* [Work instructions]: For the word "optical", count the lines of the records that hold it, and give only that number.

* [Data for review]:
crystal; functional; binding energy of the complex [kJ/mol]; insertion barrier [kJ/mol]; reaction energy [kJ/mol]
SiH(NH2) + H3Si–SH insertion reaction; OrbMol (a learned potential, on PBE0 structures); 14.31; 28.10; -151.52
AlF + H3Ge–OH insertion reaction; CCSD(T) (PySCF, basis: jun-cc-pV(T+d)Z, threshold: 3e-05); 43.80; 10.99; -194.26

Calculated properties

compound	symmetry	system	functional	remark	result
CuNb2S4	P3m1	-	r2SCAN+rVV10	-	largest atomic moment 0.08 μB; magnetisation 0.01 T; size of the spin polarisation at Fermi level 14 %
rhombohedral CaPbSe2	No. 166	neutral v_Pb	r2SCAN+rVV10	-	change of the net moment by a vacancy 0.00 μB
triclinic Ga15Se40W	No. 1	-	r2SCAN+rVV10	-	formation energy -0.42 eV/atom
trigonal Fe7Ni2	No. 164	(01-13) surface plane	r2SCAN	on (01−13)	barrier to splitting gaseous H2 in r2SCAN 0 eV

Simulation summary

compound  symmetry  case  expt.  theory  remark  result
NbPdS6Ta  Cm, no. 8  two-dimensional crystal, 1L  -  PBE+D3(BJ)  -  N(E) within ~0.2 eV of E_F 0.158 states/eV per atom
Heusler AlMn2V  -  (110) facet, 8.2 Å thick layer  -  r2SCAN+rVV10  doubtful  N(E) within ~0.2 eV of E_F 0.545 states/eV per atom; spin polarization near the Fermi level -7.07 %; largest local spin magnetic moment μ_spin 3.326 Bohr magnetons
Sc2InAlO6  R3  neutral O interstitial, 40-atom cell, from the pure elements  -  DFT (PBE)  -  E_f 2.0 eV
ordered Cd0.5Zn0.5Sn0.5Ge0.5O3  R3, no. 146  -  -  DFT (PBEsol)  -  ΔE_f -1.6 eV/atom
ordered Ga0.4Al0.6P0.4As0.6  Imm2, no. 44  (100) facet, 6.0 Å thick layer  -  HSE06@PBE  -  calculated E_g (direct) 1.259 eV
β-F2Sn  P212121, no. 19  -  volume 18.11 Å³/atom (diffraction)  PET-MAD-S 1.6 (machine-learned potential)  doubtful: it relaxed to a cell whose proportions differ from the given one's by over 8%  volume 18 A^3/atom
Ag3Sn  Pmmn  (100) surface, 7.2 Å film  -  DFT (PBE)  -  N(E) within ~0.2 eV of E_F 0.302 states/eV per atom
Ni3Pd  -  slab model of the (110) surface, around 8 Å thick, {111} surface in the parent cubic setting  -  DFT (PBEsol)  -  calculated band gap E_g 0.0 eV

Computed values

At the r²SCAN+D3(BJ) level, UO$_{2}$Br (space group Cmcm) (under uniaxial strain of +1.6% in the [100] direction) shows a largest spin moment on one atom of 0.878 μB, an energy relative to the unstrained cell of 5.903 meV/atom and a uniaxial stress, positive in tension of 5.580 GPa.
At the HSE level, PdCr2Te4 (space group C2/m) (on the lattice of PdTi2Te4) shows a largest spin moment on one atom of 3.321 μB.
According to r²SCAN, PtFe$_{4}$ (space group I4/m) (all spins aligned parallel) has a largest spin moment on one atom of 3.003 μB.
According to LDA, Cu2MnSiS3Se (space group Cm) has a largest spin moment on one atom of 4.285 μB.
At the HSE level, Cu2MnSiSSe3 (space group Cm) (on the lattice of Cu2CdSiSSe3) shows a largest spin moment on one atom of 4.500 μB.
At the BEEF-vdW level, Y2Mn2Ga2C (space group C2/m) (remark: doubtful: the result may owe much to the strain of another method's geometry) shows a largest spin moment on one atom of 2.231 μB.
At the HSE level, K2PbMnV2O8 (space group P-3m1) shows a largest spin moment on one atom of 4.571 μB.
According to GGA-PBEsol, FeRb$_{3}$O$_{4}$ (space group I4/mmm) (using the K$_{3}$FeO$_{4}$ cell parameters) (remark: doubtful: two programs disagree under PBEsol) has a largest spin moment on one atom of 1.054 μB.
Measurements on RuSrO3 (Pnma) find an ordered moment of 1.4 μB (for Ru, neutron powder diffraction). According to HSE, RuSrO$_{3}$ (space group Imma) has a largest spin moment on one atom of 1.447 μB.
According to LDA (VWN), AgCr$_{2}$S$_{4}$ (space group Fd$\bar{3}$m) (collinear uudd ordering) has a largest spin moment on one atom of 2.361 μB and an energy relative to the parallel start of 89.74 meV per Cr atom.
At the PBEsol+SOC level, TiNaSe$_{2}$ (space group C2/c) shows a largest spin moment on one atom of 0.845 μB and a largest orbital moment on one atom, in size of 0.007 μB.
At the LDA level, La2MnZnAs2S2 (space group P-4m2) shows a largest spin moment on one atom of 3.480 μB.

| compound | space group | system | measured | method | remark | result |
|---|---|---|---|---|---|---|
| HfLi2Na2O4 | C2/m | - | - | HSE | - | calculated E_gap 4.90 eV |
| In4NP2As | Cm | - | - | HSE | - | V/N 23.3 Å³ per atom |
| AlTaZrC | P63mc | - | - | r²SCAN | - | bulk resistivity at room temperature 18.5 μΩ-cm |
| TiSeTe | P3m1 | - | - | MS2 | - | density of states N(E) averaged over approximately EF ± 0.2 eV 0.362 states/eV per atom; mean Fermi velocity ⟨vF⟩ 3.476 10⁵ m/s |
| MoTiGe2Si2 | Amm2 | - | - | PBEsol+DMFT | - | largest screened d-shell local moment in the paramagnetic phase 0.121 μB; maximum equal-time d-shell moment 1.732 μB; quasiparticle mass enhancement factor m*/mb 1.102 |
| Ga7N2P2As3 | R3m | +1.5% biaxial strain in the (0001) plane | - | SCAN+rVV10 | - | V/N 19.0 Å³ per atom |
| IrF3 | R-3c | - | formation enthalpy = -1013 kJ/mol for Ir2F6 (0 K) | GGA-PBEsol | - | ΔHf -1.25 eV atom⁻¹ |
| ordered MgS0.25Te0.75 | Cm | - | - | GGA-PBEsol | - | me* 0.20 m₀ |
| ordered SrAs0.25P2.75 | P1 | - | - | PET-OMat-S (machine-learned potential) | - | incompressibility 30 GPa |
| N2SeS2O2 | C2/c | at 2 GPa | - | HSE06+D3(BJ) | without LO-TO splitting | highest optical phonon frequency at Γ 1273 cm^-1 |
| Al2Ta4CN | P-3m1 | - | - | TPSS | - | density of states N(E) averaged over approximately EF ± 0.2 eV 0.268 states/eV per atom |
| Y5Si2O12 | C2/m | - | - | MACE-MPA-0 (machine-learned potential) | - | V/N 12.7 Å³ per atom |
| SrBi2SnO6 | R3 | at 4 GPa | - | r²SCAN | - | V/N 14.9 Å³ per atom |
| AlInPAs | Pmm2 | +0.75% uniaxial strain along [001] | - | HSE | - | calculated smallest direct gap 1.617 eV; E(ε) − E(0) 0.295 meV atom⁻¹; σ (uniaxial, tension positive) 0.522 GPa |
| Sc3As2S | Immm | at 20 GPa | - | r2SCAN+D3(BJ) | - | density of states N(E) averaged over approximately EF ± 0.2 eV 0.240 states/eV per atom |
| MgZnO2 | R3m | +3.6% biaxial strain in the (10-10) plane, other dimensions held | MgZnO2 (alloy, P63mc): band gap = 4.5 eV (film) | HSE | - | calculated E_gap 2.94 eV |
| AuCs2As | Cmcm | +0.75% biaxial strain in the (001) plane | - | HSE | - | calculated E_gap 1.50 eV |
| VO | P4/nmm | - | - | r²SCAN | - | density of states N(E) averaged over approximately EF ± 0.2 eV 0.673 states/eV per atom; mean Fermi velocity ⟨vF⟩ 3.804 10⁵ m/s |
| Ga3InSb3As | P3m1 | - | - | r²SCAN | - | density 5.498 g/cm^3; average distance from each atom to its closest neighbor 2.614 Å; lattice constant a 4.316 Å; c 14.31 Å; average nearest-neighbor distance at the 4-coordinate Sb site 2.691 Å |
| 3R-TaS2 | R3m | -2% biaxial strain in the (0001) plane | - | HSE06+D3(BJ) | - | min. optical phonon freq. at Γ (imag. as negative) 255.7 cm^-1 |
| Sc2Rb2F4Br3Cl | I4mm | - | - | r²SCAN | - | V/N 24.8 Å³ per atom |
| Cd5S3Se2 | I-4m2 | +2% uniaxial strain along [001] | - | Stillinger-Weber (force field) | - | E(ε) − E(0) 2.511 meV atom⁻¹; σ (uniaxial, tension positive) 1.558 GPa |
| TiZr2S2Se4 | P-3m1 | - | - | HSE06+D3(BJ) | - | calculated smallest direct gap 0.391 eV |
| CuLiS | P-6m2 | - | - | SG4 | - | modulus of rigidity (Hill average) 12.21 GPa; isotropic Young's modulus in the Voigt–Reuss–Hill (VRH) scheme 34.32 GPa; elastic modulus C11 149.3 GPa; elastic modulus C12 124.2 GPa; elastic modulus C13 7.54 GPa; elastic modulus C33 69.71 GPa |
According to HSE06, HfZrB4 (P6/mmm) has an average DOS within approximately ±0.2 eV of the Fermi level of 0.095 states/eV per atom.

* [Reply to the exercise]: 2